Okay enough about me and on to the weekend...Manhattan, KS: The Little Apple. It's such a glorious place especially now that it has some of the comforts of a real city like a Best Buy and Olive Garden. Somehow when I went there I didn't really miss those things but now that they, along with other big city creature comforts, litter the landscape I consider Manhattan to officially be on the map. Honestly, as long as So Long Saloon and Aggieville don't disappear, I could care less what else pops up in what the locals call Man-happenin'. Aggieville is like no other place on earth. Dirty, old, smelly bars each with their own version of bar food and special drinks. It's a smorgasbord of fishbowls, fishtanks, $3 pounders, grillie cheesys, fried pickles, cheap chinese, sweet potato fries and, in the case of this weekend, crazy and elaborate costumes. Oddly enough the most-seen costume of the night was a banana. Sometimes there was a monkey in tow but usually it was just the banana walking down the street in all his banana glory. I know you're hoping for a description and picture of my costume but I can never come up with anything I deem creative and original enough to wear by the time Halloween gets here.

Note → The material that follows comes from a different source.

rev-vdW-DF2 missed our pass mark (0.5 eV and 15%). For 3 that burn two precursors' ligands, the mean absolute error was 5.53 eV (8.9% of the mean size) in rev-vdW-DF2, 4.46 (7.1%) in r²SCAN+rVV10, 5.67 (9.1%) in optB88-vdW and 4.88 (7.8%) in RPBE. So rev-vdW-DF2 missed our pass mark (the same).", "Against 15 barriers of small molecules on Ru, Rh, Ir and NiAl, derived from measurements (three are those of functionals that match molecular beams, one of them RPBE), the mean absolute error was 0.41 eV (46% of the mean size) in rev-vdW-DF2, 0.50 (55%) in r²SCAN+rVV10, 0.35 (39%) in optB88-vdW and 0.16 (18%) in RPBE. On average rev-vdW-DF2 put the 7 from the gas 0.56 eV (77%) too low, the 5 splittings on the surface 0.29 eV (31%) too low and the 3 recombinations 0.28 eV (22%) too high. In rev-vdW-DF2, 29 differences between them of over 0.2 eV (0.87 on average) were 58% off, and 86% had the right sign. So rev-vdW-DF2 missed our pass mark (0.2 eV and 25%, with differences under 50% off and 85% right in sign). RPBE met it. Trends between faces are barely tested. No measured case had a halogen, a precursor or a large ligand, or was on Mo or a silicide.", "Against 9 binding energies of H, O and small molecules on Ru, Rh and Ir, derived from measurements, the mean absolute error was 0.33 eV (29% of the mean size) in rev-vdW-DF2, 0.49 (43%) in r²SCAN+rVV10, 0.33 (29%) in optB88-vdW and 0.29 (25%) in RPBE. In rev-vdW-DF2, all of them were too strong. RPBE's error is mostly that of NH₃ and two alkanes, which it binds too weakly or not at all. In rev-vdW-DF2, 7 differences between them of over 0.2 eV (0.61 on average) were 25% off, and 100% had the right sign. So rev-vdW-DF2 missed our pass mark (0.2 eV and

I know it's the same time every year but without fail it sneaks up on me. I always say "next year" and "next year" gets here and I got squat. This year my group and I went as undergrads - a last minute attempt at fitting in with the masses. I think this was supposed to inspire us to last into the wee hours of the night and drink like we just turned 21. Instead, we were all spent by about 11:00 but continued on thinking that's what everyone else wanted to do. We made our way from bar to bar so our pre-Aggieville, post-game decision to go on a pub crawl remained intact.

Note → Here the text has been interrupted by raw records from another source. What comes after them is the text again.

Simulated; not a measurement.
{"formula": "Zn4MnS5", "space_group": "P3m1", "property": "electronic permittivity and Born charges", "method": {"name": "HSE06 perturbation theory, with the ions held, on the structure from r²SCAN, in its magnetic order and averaged over that order's domains", "program": "dft", "known_error": "In our tests of HSE06 on 15 magnetic insulators, beside four in which it gave no value or didn't finish, the electronic permittivity was typically 6% from the measured one, and no crystal's mean error was much over 10%, except in two compounds of Eu, whose values were 20 and 51% too high."}, "notes": ["The indices and the reflectance, at normal incidence, hold well below the gap and above the vibrations, and the polarisability is by Clausius and Mossotti's relation. A single permittivity is a mean over directions, and the single index and the reflectance follow from the mean electronic permittivity. The principal indices are listed lowest first, and the birefringence is their spread.", "Tensors have x along a and y in the plane of a and b, and a Born tensor is that of the atom at its site's listed position, with a row for each direction of the field. An element's sites are numbered in the structure's order.", "The structure's stability wasn't tested in HSE06.", "The remaining notes are on the crystal's structure and ground state.", "A non-collinear magnetic order, of which none was calculated, may be lower.", "r²SCAN can choose the wrong magnetic order, or give one to a crystal that really has none."], "caution": "The crystal's structure or ground state is in some doubt; see the notes after the results.", "values": {"electronic_permittivity": 5.11, "refractive_index": 2.26, "principal_refractive_indices": [2.254, 2.254, 2.27], "birefringence": 0.016, "reflectance_below_the_gap": 0.149, "electronic_polarisability_Å3_per_formula_unit": 27.5, "electronic_permittivity_tensor": [[5.08, 0, 0], [0, 5.08, 0], [0, 0, 5.15]], "born_charges_e": [{"site": "Zn1", "mean": 2.01, "tensor": [[1.98, 0, 0], [0, 1.98, 0], [0, 0, 2.06]]}, {"site": "Zn2", "mean": 2.0, "tensor": [[1.97, 0, 0], [0, 1.97, 0], [0, 0, 2.05]]}, {"site": "Zn3", "mean": 2.0, "tensor": [[1.97, 0, 0], [0, 1.97, 0], [0, 0, 2.05]]}, {"site": "Zn4", "mean": 2.01, "tensor": [[1.99, 0, 0], [0, 1.99, 0], [0, 0, 2.06]]}, {"site": "Zn5", "mean": 2.02, "tensor": [[2.0, 0, 0], [0, 2.0, 0], [0, 0, 2.07]]}, {"site": "Zn6", "mean": 1.99, "tensor": [[1.97, 0, 0], [0, 1.97, 0], [0, 0, 2.04]]}, {"site": "Zn7", "mean": 2.0, "tensor": [[1.97, 0, 0], [0, 1.97, 0], [0, 0, 2.05]]}, {"site": "Zn8", "mean": 1.99, "tensor": [[1.97, 0, 0], [0, 1.97, 0], [0, 0, 2.04]]}, {"site": "Mn1", "mean": 1.86, "tensor": [[1.82, 0, 0], [0, 1.82, 0], [0, 0, 1.95]]}, {"site": "Mn2", "mean": 1.86, "tensor": [[1.82, 0, 0], [0, 1.82, 0], [0, 0, 1.95]]}, {"site": "S1", "mean": -1.99, "tensor": [[-1.97, 0, 0], [0, -1.97, 0], [0, 0, -2.04]]}, {"site": "S2", "mean": -2.0, "tensor": [[-1.97, 0, 0], [0, -1.97, 0], [0, 0, -2.05]]}, {"site": "S3", "mean": -2.0, "tensor": [[-1.97, 0, 0], [0, -1.97, 0], [0, 0, -2.05]]}, {"site": "S4", "mean": -1.9, "tensor": [[-1.85, 0, 0], [0, -1.85, 0], [0, 0, -2.01]]}, {"site": "S5", "mean": -1.9, "tensor": [[-1.84, 0, 0], [0, -1.84, 0], [0, 0, -2.01]]}, {"site": "S6", "mean": -2.0, "tensor": [[-1.97, 0, 0], [0, -1.97, 0], [0, 0, -2.05]]}, {"site": "S7", "mean": -2.0, "tensor": [[-1.97, 0, 0], [0, -1.97, 0], [0, 0, -2.05]]}, {"site": "S8", "mean": -1.99, "tensor": [[-1.97, 0, 0], [0, -1.97, 0], [0, 0, -2.03]]}, {"site": "S9", "mean": -1.98, "tensor": [[-1.97, 0, 0], [0, -1.97, 0], [0, 0, -2.01]]}, {"site": "S10", "mean": -1.99, "tensor": [[-1.97, 0, 0], [0, -1.97, 0], [0, 0, -2.03]]}]}, "structure": {"cell": {"a": 3.822, "c": 31.553}, "sites": [["Zn", "1a", 0, 0, 0], ["Zn", "1a", 0, 0, 0.1974], ["Zn", "1a", 0, 0, 0.3948], ["Zn", "1a", 0, 0, 0.5922], ["Zn", "1a", 0, 0, 0.7961], ["Zn", "1b", "1/3", "2/3", 0.0987], ["Zn", "1b", "1/3", "2/3", 0.2961], ["Zn", "1b", "1/3", "2/3", 0.4936], ["Mn", "1b", "1/3", "2/3", 0.6946], ["Mn", "1b", "1/3", "2/3", 0.8984], ["S", "1a", 0, 0, 0.0741], ["S", "1a", 0, 0, 0.2715], ["S", "1a", 0, 0, 0.469], ["S", "1a", 0, 0, 0.6663], ["S", "1a", 0, 0, 0.8702], ["S", "1b", "1/3", "2/3", 0.1728], ["S", "1b", "1/3", "2/3", 0.3702], ["S", "1b", "1/3", "2/3", 0.5677], ["S", "1b", "1/3", "2/3", 0.7711], ["S", "1b", "1/3", "2/3", 0.975]], "relaxed_in": "r²SCAN", "starting_structure": "a calculated one from the Materials Project"}, "ground_state": {"method": "r²SCAN", "program": "dft", "energy_above_hull_meV_per_atom": 9, "magnetic_order": "antiferromagnetic"}, "notes_on_the_results": {"notes": ["The remaining notes are on the crystal's structure and ground state.", "In its magnetic order, a distortion strains the crystal by up to 0.2% and shifts atoms by up to 0.02 Å, which is averaged out in the structure that is given.", "Without a U, the gap in r²SCAN of a compound with moments on an open d shell can be several times too narrow."]}, "run_times": {"this_property": ["HSE06 single point (40 atoms, 15 k-points, spin-polarised): 1.9 min on 16 vCPUs (AMD EPYC).", "HSE06 DFPT permittivity and Born charges with their ground state (40 atoms, 15 k-points, further k-points of its own for the field's response, spin-polarised): 80 min on 32 vCPUs (AMD EPYC).", "Together these used 43 vCPU-hours."]}}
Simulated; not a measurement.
{"formula": "YNiCuSn", "space_group": "F-43m", "property": "Mössbauer parameters", "of": {"nucleus": "119Sn"}, "method": {"name": "r²SCAN", "program": "dft", "known_error": "In our tests its isomer shifts missed 27 measured ones by 0.12 mm/s on average, and its splittings were typically a quarter off, and too large for tin(II)."}, "notes": ["The parameters are for atoms at rest. Velocities are for the γ ray of 23.87 keV.", "The isomer shift is against CaSnO₃ or SnO₂, from the density at the nucleus by a straight line that is fitted to the measured shifts of 27 sites. How well it ranks similar crystals hasn't been tested.", "The values leave out spin–orbit coupling."], "structure": {"cell": {"a": 6.51}, "sites": [["Y", "4a", 0, 0, 0], ["Ni", "4c", 0.25, 0.25, 0.25], ["Cu", "4d", 0.75, 0.75, 0.75], ["Sn", "4b", 0.5, 0.5, 0.5]], "relaxed_in": "r²SCAN", "starting_structure": "a calculated one from the Open Quantum Materials Database"}, "values": {"sites": {"Sn": {"isomer_shift_mm_per_s": 1.43, "quadrupole_splitting_mm_per_s": 0}}}, "ground_state": {"method": "r²SCAN", "program": "dft", "energy_above_hull_meV_per_atom": 122, "magnetic_order": "none"}, "notes_on_the_results": {"notes": ["By Löwdin's projections, Sn's valence shell holds 1.33 s and 3.28 p electrons. These counts move charge from anions to cations, so they compare only between sites with like neighbours, and to about 0.03 electron. In a few test crystals an s electron was worth about +3.6 mm/s of shift, and a p electron −0.4."]}, "run_times": {"this_property": ["r²SCAN single point with electric field gradients, 2 runs (4 atoms): 16 s (18×18×18 k-mesh) and 39 s (24×24×24 k-mesh) on 4 vCPUs.", "r²SCAN single point (4 atoms, 15×15×15 k-mesh): 17 s on 4 vCPUs (Intel Xeon).", "Together these used 4.8 vCPU-minutes."]}}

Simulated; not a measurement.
{"formula": "WPt8Zn2", "space_group": "C2/m", "property": "plasma frequency and Fermi velocity", "method": {"name": "r²SCAN", "program": "The DFT code and BoltzTraP2 26.3.1", "known_error": "In our tests on 28 metals, its plasma frequencies missed the measured ones by 13% in the median and were mostly too high, most of all in the magnets Fe and FeSn, at 1.7 and 2.6 times the measured."}, "notes": ["BoltzTraP2 interpolated the bands from 7352 irreducible k-points. The sums over the Fermi surface are at 300 K, without spin–orbit coupling. The plasma frequency is Drude's, unscreened. All electrons are taken to have one mean free path λ, which isn't calculated. Correlations that make electrons heavier are left out."], "values": {"plasma_frequency_eV": 2.68, "rms_fermi_velocity_1e5_m_per_s": 2.55, "resistivity_times_mean_free_path_1e-16_ohm_m2": 19.9, "lowest_plasma_frequency_eV": 2.29, "highest_plasma_frequency_eV": 2.96, "resistivity_times_mean_free_path_along_best_axis_1e-16_ohm_m2": 16.9, "resistivity_times_mean_free_path_along_worst_axis_1e-16_ohm_m2": 26.0}, "structure": {"cell": {"a": 14.015, "b": 3.948, "c": 6.215, "beta": 106.76}, "sites": [["W", "2a", 0, 0, 0], ["Pt", "4i", 0.098, 0, 0.4483], ["Pt", "4i", 0.1815, 0, 0.9224], ["Pt", "4i", 0.3631, 0, 0.8186], ["Pt", "4i", 0.4553, 0, 0.2733], ["Zn", "4i", 0.2788, 0, 0.3634]], "relaxed_in": "r²SCAN", "starting_structure": "a calculated one from the Alexandria database"}, "ground_state": {"method": "r²SCAN", "program": "dft", "energy_above_hull_meV_per_atom": 53, "magnetic_order": "none"}, "notes_on_the_results": {"notes": ["The plasma frequency is 2.96 eV along b, 2.74 at 9° from c and 2.29 at 9° from the normal to the bc plane, with a root mean square of 2.68. On their own k-mesh, these sums have 0.63 states per eV and atom at the Fermi level.", "The resistivity times λ is 16.9 × 10⁻¹⁶ Ω m² along b, 18.7 along c and 26.0 normal to the bc plane, with a harmonic mean of 19.9."]}, "run_times": {"this_property": ["r²SCAN single point with band energies, 17 runs (11 atoms, 336 k-points): from 14 s (bands at 384 k-points) to 83 s (bands at 1,050 k-points) on 16 vCPUs, summing to 8.5 min.", "BoltzTraP2, band interpolation and Boltzmann transport, 4 runs (11 atoms, 7 bands): from 3 s (128 irreducible k-points) to 41 s (2,740 irreducible k-points) on 4 vCPUs (AMD EPYC), summing to 54 s.", "BoltzTraP2, band interpolation and Boltzmann transport (11 atoms, 7 bands, 7,352 irreducible k-points): 2.5 min on 32 vCPUs (Intel Xeon).", "Together these used 3.6 vCPU-hours."]}}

Since I started this blog entry over a year ago fast forward to 2012. It took me a minute to remember what the heck I was talking about in the title but then it came to me! I have a vague recollection of leaving the liquor store after having left the bar and then returning to the bar and walking past a guy. I don't remember his name since this was over a year ago, for now we'll call him Paul. Anyway, apparently in my drunken haze I felt that he was "fine." Yes, I do believe I used that specific word and I also believe I said, rather loudly, that I didn't know who he was but nevertheless proceeded to make out with him. A proud moment indeed as I look back and reflect. At some point, Paul and I parted ways - so sad. I believe this parting of the ways came when I decided I was bored and missed my friends, "stole" a bicycle from behind some house and rode it back to Aggieville. Fail. I don't recall if the bike made it back to anywhere but I'm fairly certain I reconnected with my posse and returned home no worse for the wear.

I have been back to Manhattan since this particular visit and remain enamored with the town. It seems as though, for me, it's like a mini-Las Vegas in that each trip is different but also very much the same. In other words, I'm schwasted before the sun sets on the first night, have lost my voice and have removed one or both shoes in an attempt to delay the inevitable face plant in the middle of the street. When I don't go to Manhattan on a yearly adventure I feel there's a void. The friends I laugh so hard with my face hurts and who remind me of classic memories from days gone by somehow seem closer even if I only see them once a year. Perhaps I'll go to Manhattan for homecoming again this year?! I think it's high time I get back there lest they forget me and my crazy ways.